B.P. Kanungo, Deputy Governor, Reserve Bank of India, said that the central bank favoured competition and innovation in every field including payments systems and allowing non-banks into the payment ecosystem was done to foster this. He said that the central bank giving the go-ahead to non-banking entities to set up PPIs and establish while label ATMs, helped create innovation and that this will guide the regulatory philosophy in the coming years as well. This is in stark contrast with the Ratan Watal Committee report, which recommended the formation of a Payments Regulatory Board (PRB) which would regulate payments in the country. The PRB would look at regulation of payments independent from the function of central banking. The PRB can be formed by making the Board for Payment and Settlement Systems more independent by introducing members from outside the RBI.
The Watal Committee pointed that payments systems run by the RBI to favour banks: “The most notable distortion in the market, is the case of RTGS, NEFT and NECS, where the RBI performs both commercial functions, as well as regulatory functions. This leads to a conflict of interest, and goes against the principles of competitive neutrality.” It was also reported in the press that the central bank had other reservations on some of the committee’s recommendations like data and consumer protection and Separation of banking and payments.
Quest to improve digital payments
Speaking at the National Payments Corporation of India (NPCI) National Payments Excellence Awards function in May, the deputy governor, among other things, highlighted some aspects of digital payments that ought to be improved going forward. Explaining that the RBI gets many complaints related to failure of transactions, Kanungo said that in India, especially when new users are being initiated into digital transactions, if their early experience is less than wholesome, “they are put off, and fall back on non-digital means.” He also claimed that while an elaborate machinery is in place for redressing banking-related customer complaints, the same cannot be said about redressal of complaints in the digital space and needs to be put in place.
Kanungo also stressed on improving consumer awareness not only on the various payment options and features available but even on the grievance redressal mechanisms available. He noted that this digital/financial illiteracy transcends across all geographies and regions, including rural, semi-urban, north and south. He went on say that the staff at the front desks of bank branches are also equally ignorant on matters concerning digital financial transactions. “Are we doing enough to educate the public? Should it be the responsibility of the regulator alone? The answer is no,” he said.
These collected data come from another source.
Calculated properties

Mg4SnTe4Se (space group Cm) | HSE06 | lattice parameter along the a axis 23.49 Å | b 4.472 Å | lattice constant c 6.572 Å | theoretical density 3.942 g/cm^3 | mean distance to the closest neighbouring atom 2.729 Å | β (conventional cell) 100.7 °
Hf3Ta2WN6 (space group P3m1) | r2SCAN | lattice parameter along the a axis 3.006 Å | lattice constant c 16.79 Å | theoretical density 14.72 g/cm^3 | mean distance to the closest neighbouring atom 2.198 Å | shortest N–neighbor distance in the first coordination shell 2.168 Å | maximum distance from N to its first-shell neighbors 2.328 Å
Xe (space group P63/mmc), -2.4% biaxial strain in the (0001) plane | HSE06+D3 | lattice parameter along the a axis 4.565 Å | lattice constant c 7.710 Å | theoretical density 3.134 g/cm^3 | mean distance to the closest neighbouring atom 4.565 Å | shortest Xe–neighbor distance in the first coordination shell 4.565 Å | maximum distance from Xe to its first-shell neighbors 4.670 Å [experimental value: Xe (P63/mmc): a = 4.34 Å (film, 26 K); unstrained Xe (solid, Fm-3m): density 3.6 g/cm³]
Ca2Ga2O5 (space group Ima2), +1.2% uniaxial strain along [010] | r2SCAN | lattice parameter along the a axis 14.53 Å | b 5.656 Å | lattice constant c 5.359 Å | theoretical density 4.519 g/cm^3 | mean distance to the closest neighbouring atom 1.983 Å | shortest Ga–neighbor distance in the first coordination shell 1.826 Å
Sc2Au2Cd3 (space group R-3m), -1.2% biaxial strain in the (0001) plane | r2SCAN | lattice parameter along the a axis 4.755 Å | lattice constant c 21.79 Å | theoretical density 9.588 g/cm^3 | mean distance to the closest neighbouring atom 2.791 Å | shortest Cd–neighbor distance in the first coordination shell 2.779 Å | maximum distance from Cd to its first-shell neighbors 3.201 Å
C18H12N2Se2 (space group P-1), at 6 GPa | rVV10 | lattice parameter along the a axis 3.241 Å | b 7.660 Å | lattice constant c 12.33 Å | theoretical density 2.327 g/cm^3 | mean distance to the closest neighbouring atom 1.195 Å | shortest C–neighbor distance in the first coordination shell 1.082 Å
Sr2CaGa2As4 (space group C2/m), -1.2% biaxial strain in the (001) plane | r2SCAN | lattice parameter along the a axis 15.49 Å | b 4.065 Å | lattice constant c 7.526 Å | theoretical density 4.845 g/cm^3 | mean distance to the closest neighbouring atom 2.667 Å | shortest Ca–neighbor distance in the first coordination shell 2.959 Å
YInN2 (space group C2/m) | r2SCAN | lattice parameter along the a axis 5.774 Å | b 10.28 Å | lattice constant c 5.826 Å | theoretical density 7.023 g/cm^3 | mean distance to the closest neighbouring atom 2.333 Å | β (conventional cell) 108.1 °
Mo6Ni7 (space group R-3m) | r2SCAN | lattice parameter along the a axis 4.718 Å | lattice constant c 25.58 Å | theoretical density 9.968 g/cm^3 | mean distance to the closest neighbouring atom 2.456 Å | shortest Mo–neighbor distance in the first coordination shell 2.413 Å | maximum distance from Mo to its first-shell neighbors 3.004 Å
Co3Pt2 (space group P-3m1), -1.5% biaxial strain in the (0001) plane | PBEsol | lattice parameter along the a axis 2.592 Å | lattice constant c 21.36 Å | theoretical density 15.15 g/cm^3 | mean distance to the closest neighbouring atom 2.491 Å | shortest Pt–neighbor distance in the first coordination shell 2.592 Å | maximum distance from Pt to its first-shell neighbors 2.899 Å
triiron tetraselenide (space group C2/m), -2% uniaxial strain along [100] | PBEsol | lattice parameter along the a axis 11.55 Å | b 3.467 Å | lattice constant c 5.906 Å | theoretical density 7.640 g/cm^3 | mean distance to the closest neighbouring atom 2.336 Å | shortest Fe–neighbor distance in the first coordination shell 2.308 Å [experimental value: Fe3Se4 (C2/m): b = 3.532 Å (powder, diffraction, on the paper's own axes); unstrained Fe3Se4 (monoclinic, pseudo NiAs type, C2/m): density 6.52 g/cm³ (powder, 293 K, X-ray density from cell, neutron diffraction)]
φ-AgIn2 (space group I4/mcm), +0.75% uniaxial strain along [001] | r2SCAN (remark: doubtful: the k-mesh, or the interpolation on it, may be too coarse) | lattice parameter along the a axis 6.839 Å | lattice constant c 5.778 Å | shortest Ag–neighbor distance in the first coordination shell 2.889 Å [experimental value: unstrained AgIn2 (CuAl2 type, I4/mcm): a = 6.883, c = 5.615 Å]
TaNi7 (space group C2/m), spins ferromagnetic | r2SCAN | lattice parameter along the a axis 8.006 Å | b 3.535 Å | lattice constant c 7.125 Å | theoretical density 10.88 g/cm^3 | mean distance to the closest neighbouring atom 2.466 Å | β (conventional cell) 116.3 °
V4Mo3Co (space group P4/mmm) | r2SCAN | lattice parameter along the a axis 3.040 Å | lattice constant c 11.97 Å | theoretical density 8.267 g/cm^3 | mean distance to the closest neighbouring atom 2.609 Å
SnVF5 (space group Immm), no spin | r2SCAN | lattice parameter along the a axis 3.868 Å | b 6.885 Å | lattice constant c 8.415 Å | theoretical density 3.922 g/cm^3 | mean distance to the closest neighbouring atom 1.976 Å
CrCoPt2 (space group P4/mmm), +1.5% biaxial strain in the (001) plane | PBEsol (remark: doubtful) | lattice parameter along the a axis 3.846 Å | lattice constant c 3.632 Å | theoretical density 15.49 g/cm^3 | mean distance to the closest neighbouring atom 2.645 Å | shortest Pt–neighbor distance in the first coordination shell 2.645 Å | maximum distance from Pt to its first-shell neighbors 2.719 Å [experimental value: unstrained CrCoPt2 (P4/mmm): a = 3.819, c = 3.746 Å (diffraction)]
Zn2In2As2SeS (space group Pm) | r2SCAN | lattice parameter along the a axis 8.253 Å | b 4.154 Å | lattice constant c 11.69 Å | theoretical density 5.150 g/cm^3 | mean distance to the closest neighbouring atom 2.479 Å | β (conventional cell) 90.57 °
Mn5B3 (space group I4/mcm) | r2SCAN | lattice parameter along the a axis 5.373 Å | lattice constant c 10.10 Å | theoretical density 6.992 g/cm^3 | mean distance to the closest neighbouring atom 2.079 Å
Y4HfZr3O14 (space group R-3m), -1.5% biaxial strain in the (0001) plane | r2SCAN | lattice parameter along the a axis 7.297 Å | lattice constant c 18.38 Å | theoretical density 6.063 g/cm^3 | mean distance to the closest neighbouring atom 2.111 Å | shortest O–neighbor distance in the first coordination shell 2.051 Å | maximum distance from O to its first-shell neighbors 2.290 Å
ScTiNi (space group Pnma) | r2SCAN | lattice parameter along the a axis 6.275 Å | b 4.335 Å | lattice constant c 7.380 Å | theoretical density 5.014 g/cm^3 | mean distance to the closest neighbouring atom 2.409 Å
CuAl2S3I (space group Cm) | HSE06 | lattice parameter along the a axis 12.74 Å | b 3.734 Å | lattice constant c 6.764 Å | theoretical density 3.567 g/cm^3 | mean distance to the closest neighbouring atom 2.306 Å | β (conventional cell) 99.77 °
VCo3B2 (space group P6/mmm) | r2SCAN | lattice parameter along the a axis 4.737 Å | lattice constant c 2.874 Å | theoretical density 7.415 g/cm^3 | mean distance to the closest neighbouring atom 2.109 Å
BaAgAsS4 (space group I-4) | HSE06 | lattice parameter along the a axis 7.126 Å | lattice constant c 8.572 Å | theoretical density 3.421 g/cm^3 | mean distance to the closest neighbouring atom 2.358 Å
Fe3Pd2Ni (space group Imma) | PBEsol | lattice parameter along the a axis 3.654 Å | b 7.362 Å | lattice constant c 11.09 Å | theoretical density 9.778 g/cm^3 | mean distance to the closest neighbouring atom 2.532 Å | shortest Fe–neighbor distance in the first coordination shell 2.487 Å
Sr3Cr2O8 (space group R-3m) | r2SCAN | lattice parameter along the a axis 5.568 Å | lattice constant c 20.26 Å | theoretical density 4.532 g/cm^3 | mean distance to the closest neighbouring atom 1.885 Å | shortest O–neighbor distance in the first coordination shell 1.693 Å | maximum distance from O to its first-shell neighbors 1.712 Å [experimental value: a = 5.572, c = 20.172 Å (trigonal R-3m, 300 K, powder XRD)]
Ca2PbCl6 (space group P-31m) | HSE06+D3 | lattice parameter along the a axis 7.259 Å | lattice constant c 5.893 Å | theoretical density 3.088 g/cm^3 | mean distance to the closest neighbouring atom 2.774 Å | shortest Ca–neighbor distance in the first coordination shell 2.759 Å | maximum distance from Ca to its first-shell neighbors 2.759 Å
molybdenum(IV) oxybromide (space group C2/m), at 2 GPa | r2SCAN+rVV10 | lattice parameter along the a axis 13.29 Å | b 3.756 Å | lattice constant c 6.772 Å | theoretical density 5.543 g/cm^3 | mean distance to the closest neighbouring atom 2.224 Å | shortest O–neighbor distance in the first coordination shell 1.878 Å
Ag3InP2O8 (space group C2/m), +1.5% biaxial strain in the (001) plane | HSE06 | lattice parameter along the a axis 8.890 Å | b 5.633 Å | lattice constant c 7.230 Å | theoretical density 5.783 g/cm^3 | mean distance to the closest neighbouring atom 1.738 Å | shortest O–neighbor distance in the first coordination shell 1.524 Å
Gd2Rh3Al (space group R-3m), at 7.5 GPa | PBEsol | lattice parameter along the a axis 5.485 Å | lattice constant c 11.52 Å | theoretical density 10.79 g/cm^3 | mean distance to the closest neighbouring atom 2.606 Å | shortest Rh–neighbor distance in the first coordination shell 2.488 Å | maximum distance from Rh to its first-shell neighbors 3.116 Å
Pb5Ge3O8 (space group I4mm) | r2SCAN | lattice parameter along the a axis 7.620 Å | lattice constant c 9.788 Å | theoretical density 8.074 g/cm^3 | mean distance to the closest neighbouring atom 2.116 Å
titanium triselenide (space group Cmcm), -2.4% biaxial strain in the (010) plane | r2SCAN+D3(BJ) | lattice parameter along the a axis 5.182 Å | b 18.70 Å | lattice constant c 3.463 Å | theoretical density 5.636 g/cm^3 | mean distance to the closest neighbouring atom 2.457 Å | shortest Se–neighbor distance in the first coordination shell 2.328 Å
GdCoPb5 (space group P4/mmm), +1% biaxial strain in the (001) plane | PBEsol | lattice parameter along the a axis 4.785 Å | lattice constant c 7.852 Å | theoretical density 11.57 g/cm^3 | mean distance to the closest neighbouring atom 2.997 Å | shortest Gd–neighbor distance in the first coordination shell 3.381 Å | maximum distance from Gd to its first-shell neighbors 3.383 Å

The Deputy Governor then wondered if country might be having too many products in the payments space; some of which have possibly outlived their utility. The market and users should encourage some consolidation in this regard —exit routes for some of these payment service providers and products should be ‘actively pursued’, he suggested. He, however, conversely noted that the payment systems in India which are amongst the best in the world. He attributed this to the collaborative efforts of all stakeholders.